To conclude, the humiliation of Essex was the high-water mark of the victories gained by the two Earls. After this, with the arrival of Mountjoy, a far better general than Essex (not difficult, it appears), and the commitment by the Crown of resources of soldiers, supplies and money on an unprecedented scale, the story goes rapidly downhill, to the tragedy of the battle of Kinsale (although not an inevitable tragedy – if the Spanish had sallied forth, the day might well have been won, as they had fought well and bravely before) and the long retreat northwards, culminating in exile and death in Spain and Rome, where each of the Earls was treated with great honour as a Catholic Prince by both King and Pope.

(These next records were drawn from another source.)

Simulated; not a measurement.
{"formula": "Ba8V7O22", "space_group": "C2/m", "property": "vacancy", "of": {"defect": "O vacancy", "charge": 0}, "method": {"name": "r²SCAN+U (U = 1 eV on V) supercell, relaxed in a fixed cell", "program": "dft"}, "notes": ["Only the neutral defect was calculated, though in a crystal with a gap a charged one may cost less.", "An element's sites are numbered in the order in which the structure lists them.", "The remaining notes are on the crystal's structure and ground state.", "In our tests on oxides, the gap in r²SCAN with a U missed measured ones by 0.5 eV on average, and was about as often too wide as too narrow.", "r²SCAN+U can choose the wrong magnetic order, or give one to a crystal that really has none.", "With a U, an order of the d orbitals can distort a crystal far more than it really does."], "caution": "The crystal's structure or ground state is in some doubt; see the notes after the results.", "structure": {"cell": {"a": 10.033, "b": 5.775, "c": 19.443, "beta": 100.34}, "sites": [["Ba", "4i", 0.1198, 0, 0.3157], ["Ba", "4i", 0.1808, 0, 0.5435], ["Ba", "4i", 0.3171, 0, 0.9526], ["Ba", "4i", 0.391, 0, 0.1674], ["V", "2a", 0, 0, 0], ["V", "4i", 0.046, 0, 0.1339], ["V", "4i", 0.2549, 0, 0.7679], ["V", "4i", 0.4626, 0, 0.3963], ["O", "4i", 0.0992, 0, 0.7998], ["O", "4i", 0.1713, 0, 0.0615], ["O", "4i", 0.2558, 0, 0.68], ["O", "4i", 0.3174, 0, 0.4317], ["O", "4i", 0.4113, 0, 0.3083], ["O", "8j", 0.0532, 0.2258, 0.934], ["O", "8j", 0.0545, 0.2561, 0.4241], ["O", "8j", 0.1495, 0.2509, 0.1921]], "relaxed_in": "r²SCAN+U (U = 1 eV on V)", "starting_structure": "a measured one from the Crystallography Open Database"}, "values": {"formation_energy_with_its_atom_put_in_its_element_eV": null, "element_as": null, "change_of_net_moment_muB": null}, "ground_state": {"method": "r²SCAN+U", "program": "dft", "energy_above_hull_meV_per_atom": 0, "magnetic_order": "ferromagnetic", "kind_of_order_is_decided_in_this_method": false}, "notes_on_the_results": {"notes": ["Its energy isn't settled. It changes the moments of atoms over 5.0 Å away by up to 0.4 μB, so the supercell has left the crystal's magnetic state. In a supercell of 148 atoms that repeats every 11.6 Å, the calculation gave 5.35 eV for the vacancy on O3, against O₂'s fitted energy. The vacancy is set against the supercell relaxed without it, which lies 0.02 eV under the undistorted crystal. A lone vacancy's energy in this crystal may be very different, so nothing here counts as a value. A learned potential (PET-OMat) gave DFT its first guess.", "The remaining notes are on the crystal's structure and ground state.", "The crystal's relaxation began in space group R-3m with 37 atoms in the primitive cell, and didn't keep that symmetry.", "The lowest calculated mixture of competing phases rests on the fitted energy of V, with which that metal's compounds are usually off by 0.1 eV for each of its atoms, and seldom by over 0.3. Alloys and other metal-rich compounds of V are left out in r²SCAN+U, and one of them might lower the mixture.", "The magnetic order is undecided, since the lowest states are too close to rank with confidence.", "The gap depends on the order: in r²SCAN+U and on the same k-points, another state, with opposed spins and no net moment, has a gap that is 0.06 eV wider."]}, "run_times": {"this_property": ["Choice of a supercell: 1 s on 16 vCPUs (AMD EPYC).", "The learned potential PET-OMat, relaxations of a supercell with a vacancy (147 atoms, 11 defect positions): 18 min on 16 vCPUs (AMD EPYC).", "r²SCAN+U relaxation in a fixed cell, 45 runs (4 k-points, spin-polarised): from 6.0 min (147 atoms, 8 steps) to 32 min (147 atoms, 30 steps) on 16 vCPUs (AMD EPYC), summing to 9.1 h.", "r²SCAN+U single point, 5 runs (spin-polarised): from 43 s (74 atoms, 8 k-points) to 13 min (147 atoms, 24 k-points) on 16 vCPUs (AMD EPYC), summing to 41 min.", "r²SCAN+U single point, 3 runs (24 k-points, spin-polarised): from 8.5 min (147 atoms) to 11 min (148 atoms) on 32 vCPUs (AMD EPYC), summing to 28 min.", "Together these used 176 vCPU-hours.", "Its runs, timed or not, include those on the perfect crystal, but not any shared ones behind its element's energy."]}}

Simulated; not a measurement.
{"series": "Bi through openings in monolayer 1H-NbS₂", "what_changes": "the opening", "about": "These values are gathered from the members' own records, and the series may have further members that aren't given here. A pair of members is compared in the methods that have both. The methods disagree on it if two put it in opposite orders, each by more than any stated margin, and it's otherwise too close to tell if one is within that margin. Signs are counted likewise. A percentage is null where the mean size is within the margin. Agreement between methods doesn't show that they're right.", "quantities": [{"quantity": "the barrier for one neutral atom to pass through, from where it lands on the upper face (0 where it falls into the opening; a low one can hide a deep trap, as it leaves out the energy to get away), in eV", "methods_and_checks": ["Plane-wave PAW DFT in our DFT code, on a neutral, free-standing sheet. r²SCAN+rVV10 (in TaS₂ and NbS₂, rev-vdW-DF2) relaxed the minima and paths, which the learned potential PET-MAD-S 1.6 proposed, and the other functionals are single points at its structures. The barriers are unchecked, as we found no measured one for a metal's passage through a known opening. Against related measurements, mostly on supported sheets or bulk crystals, r²SCAN+rVV10 missed two of our marks. Taking a top under the free atom's energy plus 0.3 eV as passable, it gave 4 of 5 reported outcomes (3 of them inferred with DFT's help), but not the only one that was blocked, Au at bilayer silica. For K on graphene it gave a binding 46% (0.46 eV) stronger, and a height just over 7% lower, than those on graphite, against marks of 25% and 7%. It met our marks on 6 bond lengths in graphene's holes (1.2% off on average; 4 are EXAFS fits of N-doped carbon powders) and on adatoms' sites and magnetism (5 of 6 right, but not Co's site). The search can miss a lower path or minimum. A second one, with other random starts and twice the effort, moved 5 of 58 random cases' barriers by over 0.1 eV: one down by 0.4 eV (53%), and four up by 8 to 14%. Another learned potential led DFT to a barrier over 0.1 eV lower in 2 of 27 (by 4 to 5%), and to such a deeper minimum in 1 of 28 (by 7% of its binding). Cells about twice as large moved 10 barriers by 0.05 eV on average (1.5% of their mean, but 45% of the smallest), and their binding energies by up to 7%, though the cases that depend most on the k-mesh weren't among them. In 4 cases VASP, on the same structures, differed by up to 0.02 eV in the barrier (at most 8%) and up to 0.13 eV in the binding energy (29% of that one)."], "members": [{"member": "no defect", "rev-vdW-DF2": 5.19, "r²SCAN+rVV10": 5.56, "RPBE": 5.14}, {"member": "one S vacancy in the upper face", "note": "On the way from below the atom meets a trap, out of which it has to climb about 4.8 eV in rev-vdW-DF2, more than the barrier from that side.", "rev-vdW-DF2": 4.78, "r²SCAN+rVV10": 4.99, "RPBE": 4.54}, {"member": "two S vacancies, one in each face and as close as they can be", "rev-vdW-DF2": 2.1, "r²SCAN+rVV10": 1.98, "RPBE": 2.37}], "agreement": {"margin": 0.1, "all methods": {"on_each_member's_sign": {"agree": 3, "disagree": 0}, "on_each_pair's_order": {"agree": 3, "disagree": 0}}, "r²SCAN+rVV10 against rev-vdW-DF2": {"on_each_member's_sign": {"agree": 3, "disagree": 0}, "on_each_pair's_order": {"agree": 3, "disagree": 0}, "mean_difference": 0.153, "mean_absolute_difference_as_percent_of_the_mean_size": 5.8, "mean_absolute_difference_in_changes_between_members_as_percent_of_their_mean_size": 15.9}, "RPBE against rev-vdW-DF2": {"on_each_member's_sign": {"agree": 3, "disagree": 0}, "on_each_pair's_order": {"agree": 3, "disagree": 0}, "mean_difference": -0.00667, "mean_absolute_difference_as_percent_of_the_mean_size": 4.6, "mean_absolute_difference_in_changes_between_members_as_percent_of_their_mean_size": 16.5}}}, {"quantity": "the atom's binding energy in the deepest minimum that was found at the opening with the sheet's atoms in their places, from the free atom (positive where it binds), in eV", "methods_and_checks": ["Plane-wave PAW DFT in our DFT code, on a neutral, free-standing sheet. r²SCAN+rVV10 (in TaS₂ and NbS₂, rev-vdW-DF2) relaxed the minima and paths, which the learned potential PET-MAD-S 1.6 proposed, and the other functionals are single points at its structures. The barriers are unchecked, as we found no measured one for a metal's passage through a known opening. Against related measurements, mostly on supported sheets or bulk crystals, r²SCAN+rVV10 missed two of our marks. Taking a top under the free atom's energy plus 0.3 eV as passable, it gave 4 of 5 reported outcomes (3 of them inferred with DFT's help), but not the only one that was blocked, Au at bilayer silica. For K on graphene it gave a binding 46% (0.46 eV) stronger, and a height just over 7% lower, than those on graphite, against marks of 25% and 7%. It met our marks on 6 bond lengths in graphene's holes (1.2% off on average; 4 are EXAFS fits of N-doped carbon powders) and on adatoms' sites and magnetism (5 of 6 right, but not Co's site). The search can miss a lower path or minimum. A second one, with other random starts and twice the effort, moved 5 of 58 random cases' barriers by over 0.1 eV: one down by 0.4 eV (53%), and four up by 8 to 14%. Another learned potential led DFT to a barrier over 0.1 eV lower in 2 of 27 (by 4 to 5%), and to such a deeper minimum in 1 of 28 (by 7% of its binding). Cells about twice as large moved 10 barriers by 0.05 eV on average (1.5% of their mean, but 45% of the smallest), and their binding energies by up to 7%, though the cases that depend most on the k-mesh weren't among them. In 4 cases VASP, on the same structures, differed by up to 0.02 eV in the barrier (at most 8%) and up to 0.13 eV in the binding energy (29% of that one)."], "members": [{"member": "no defect", "rev-vdW-DF2": 2.84, "r²SCAN+rVV10": 2.09, "RPBE": 1.91}, {"member": "one S vacancy in the upper face", "rev-vdW-DF2": 2.96, "r²SCAN+rVV10": 2.55, "RPBE": 2.07}, {"member": "two S vacancies, one in each face and as close as they can be", "rev-vdW-DF2": 3.4, "r²SCAN+rVV10": 2.99, "RPBE": 2.41}], "agreement": {"margin": 0.1, "all methods": {"on_each_member's_sign": {"agree": 3, "disagree": 0}, "on_each_pair's_order": {"agree": 3, "disagree": 0}}, "r²SCAN+rVV10 against rev-vdW-DF2": {"on_each_member's_sign": {"agree": 3, "disagree": 0}, "on_each_pair's_order": {"agree": 3, "disagree": 0}, "mean_difference": -0.523, "mean_absolute_difference_as_percent_of_the_mean_size": 17.1, "mean_absolute_difference_in_changes_between_members_as_percent_of_their_mean_size": 60.7}, "RPBE against rev-vdW-DF2": {"on_each_member's_sign": {"agree": 3, "disagree": 0}, "on_each_pair's_order": {"agree": 3, "disagree": 0}, "mean_difference": -0.937, "mean_absolute_difference_as_percent_of_the_mean_size": 30.5, "mean_absolute_difference_in_changes_between_members_as_percent_of_their_mean_size": 17.9}}}]}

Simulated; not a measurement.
{"formula": "CsNa2Cl3·2H2O", "space_group": "C2/c", "property": "Seebeck coefficient against doping and temperature", "of": {"carriers": "electrons"}, "method": {"name": "Boltzmann equation at a constant relaxation time, on HSE06's bands with spin–orbit coupling, as our own script fitted them to its levels and r²SCAN's", "program": "The DFT code and BoltzTraP2 26.3.1", "known_error": "In our only tests with gaps over 1 eV in r²SCAN, on three oxides and TiCoSb, whose gaps reach 2.2 eV, it fell short of all 14 measured coefficients, typically by a third."}, "notes": ["BoltzTraP2 interpolated the bands from 250 k-points that symmetry leaves distinct, and misses further points near the edges by about 1 meV.", "Each mass is that of one parabolic band with as many electrons and the same conductivity or Seebeck coefficient.", "The values without an axis are for grains of all orientations side by side. In so low a symmetry the axes are the conductivity's principal ones, which are found anew at each doping and temperature.", "While one sign of carrier conducts, the coefficient depends on how the relaxation time changes with energy, and not on its length. The second set of values has scattering in proportion to the density of states, which in doped crystals missed measurements by more, nearly always falling short, and sometimes had the wrong sign.", "The highest power factor is sought among the dopings of 10¹⁷ to 10²¹ per cm³ that give the coefficient the carriers' own sign, and leave the Fermi level within 0.5 eV of the gap.", "Doping only moves the Fermi level in the static crystal's bands, which is crude at 10²¹ per cm³. Phonon drag and polarons are left out, and whether the crystal can be so doped or so heated isn't calculated.", "The remaining notes are on the crystal's structure and ground state.", "The gap in r²SCAN is typically 20 to 30% too narrow, by our tests."], "caution": "Some of these results are doubtful; see the notes after them.", "values": {"net_doping_per_cm3": [1e+18, 1e+19, 1e+20, 1e+21], "seebeck_coefficient_microvolt_per_K": {"300 K": [-382, -193, -59, null], "600 K": [-472, -277, -109, null], "900 K": [-525, -329, -148, null]}, "seebeck_coefficient_with_scattering_by_density_of_states_microvolt_per_K": {"300 K": [-333, -152, -37, null], "600 K": [-424, -231, -75, null], "900 K": [-476, -280, -107, null]}, "seebeck_coefficient_by_axis_microvolt_per_K": {"best conducting": {"300 K": [-382, -194, -59, null], "600 K": [-472, -277, -108, null], "900 K": [-525, -329, -148, null]}, "second": {"300 K": [-382, -193, -58, null], "600 K": [-472, -277, -109, null], "900 K": [-525, -329, -148, null]}, "third": {"300 K": [-382, -193, -59, null], "600 K": [-472, -277, -109, null], "900 K": [-525, -329, -148, null]}}, "conductivity_over_relaxation_time_1e18_per_ohm_m_s": {"300 K": [0.066, 0.66, 6.3, null], "600 K": [0.064, 0.64, 6.2, null], "900 K": [0.063, 0.63, 6.1, null]}, "conductivity_over_relaxation_time_by_axis_1e18_per_ohm_m_s": {"best conducting": {"300 K": [0.067, 0.66, 6.4, null], "600 K": [0.065, 0.65, 6.3, null], "900 K": [0.064, 0.64, 6.2, null]}, "second": {"300 K": [0.066, 0.66, 6.3, null], "600 K": [0.064, 0.64, 6.2, null], "900 K": [0.063, 0.62, 6.1, null]}, "third": {"300 K": [0.065, 0.65, 6.2, null], "600 K": [0.064, 0.64, 6.2, null], "900 K": [0.062, 0.62, 6.0, null]}}, "fermi_level_above_the_conduction_band_bottom_eV": {"300 K": [-0.05, 0.02, 0.18, null], "600 K": [-0.15, -0.03, 0.17, null], "900 K": [-0.28, -0.09, 0.15, null]}, "conductivity_mass_in_electron_masses": {"300 K": [0.43, 0.43, 0.45, null], "600 K": [0.44, 0.44, 0.45, null], "900 K": [0.45, 0.45, 0.46, null]}, "seebeck_mass_in_electron_masses": {"300 K": [0.42, 0.42, 0.43, null], "600 K": [0.42, 0.42, 0.43, null], "900 K": [0.43, 0.43, 0.43, null]}, "highest_power_factor_over_relaxation_time_1e10_W_per_m_K2_s": {"300 K": 2.7, "600 K": 7.5, "900 K": 13}, "doping_at_that_power_factor_per_cm3": {"300 K": 3e+19, "600 K": 7e+19, "900 K": 1e+20}, "seebeck_coefficient_at_that_power_factor_microvolt_per_K": {"300 K": -128, "600 K": -135, "900 K": -135}, "gap_of_these_bands_eV": 6.29}, "structure": {"cell": {"a": 17.054, "b": 5.806, "c": 10.627, "beta": 127.33}, "sites": [["Cs", "4c", 0.25, 0.25, 0], ["Na", "4a", 0, 0, 0], ["Na", "4e", 0, 0.335, 0.25], ["O", "8f", 0.1071, 0.2962, 0.1811], ["H", "8f", 0.1133, 0.4348, 0.1353], ["H", "8f", 0.1755, 0.251, 0.261], ["Cl", "4e", 0, 0.8199, 0.25], ["Cl", "8f", 0.1584, 0.2677, 0.5736]], "relaxed_in": "r²SCAN", "starting_structure": "a measured one from the Crystallography Open Database"}, "ground_state": {"method": "r²SCAN", "program": "dft", "energy_above_hull_meV_per_atom": 0, "magnetic_order": "none"}, "notes_on_the_results": {"notes": ["The bands are r²SCAN's, corrected by a fit to HSE06's own levels at 36 k-points. Near the edges the fit misses a point that is left out of it by about 1 meV, on average.", "The bands have a gap of 6.29 eV, against a gap of 5.58 eV in r²SCAN with spin–orbit coupling.", "Within 0.3 eV of their bottom, the conduction bands have minima at Γ (one valley).", "A null Seebeck coefficient at one doping is where the Fermi level would lie over 0.5 eV beyond the gap, which wasn't calculated."]}, "run_times": {"this_property": ["r²SCAN+SOC single point with band energies, 5 runs (24 atoms, 24 k-points): from 11 s (bands at 6 k-points) to 60 s (bands at 106 k-points) on 16 vCPUs (AMD EPYC), summing to 3.1 min.", "Gaussian-process model of a hybrid's correction to the bands, 3 runs: 2 s each on 4 vCPUs (Intel Xeon), summing to 6 s.", "HSE06+SOC single point with band energies, 2 runs (24 atoms, 12 k-points, light settings): 92 s (bands at 12 k-points) and 98 s (bands at 18 k-points) on 32 vCPUs (AMD EPYC).", "BoltzTraP2, band interpolation and Boltzmann transport (24 atoms, 20 bands, 250 irreducible k-points): 5 s on 4 vCPUs (Intel Xeon).", "BoltzTraP2, band interpolation and search for valleys (24 atoms, 20 bands, 250 irreducible k-points): 2 s on 4 vCPUs (Intel Xeon).", "Together these used 2.5 vCPU-hours."]}}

So yes, with the caveats expressed above, not least my own inadequate historical background, I would recommend this book as a forthright account of a crucial period in Irish history, the turning point in the conquest of Gaelic Ireland and the beginning of its subsequent precipitous descent into the abyss. As I said, a primer, not a scholarly resource as such, but then it doesn’t really pretend to be that. Perhaps Prof. O’Donnell’s work will encourage other scholars to undertake that important research on the wider dimensions of this little-understood War. In fact, given that the book was written in 2001, maybe that has already happened? I would certainly be encouraged to read anything further if it has, and in no small way this book has encouraged me to do do.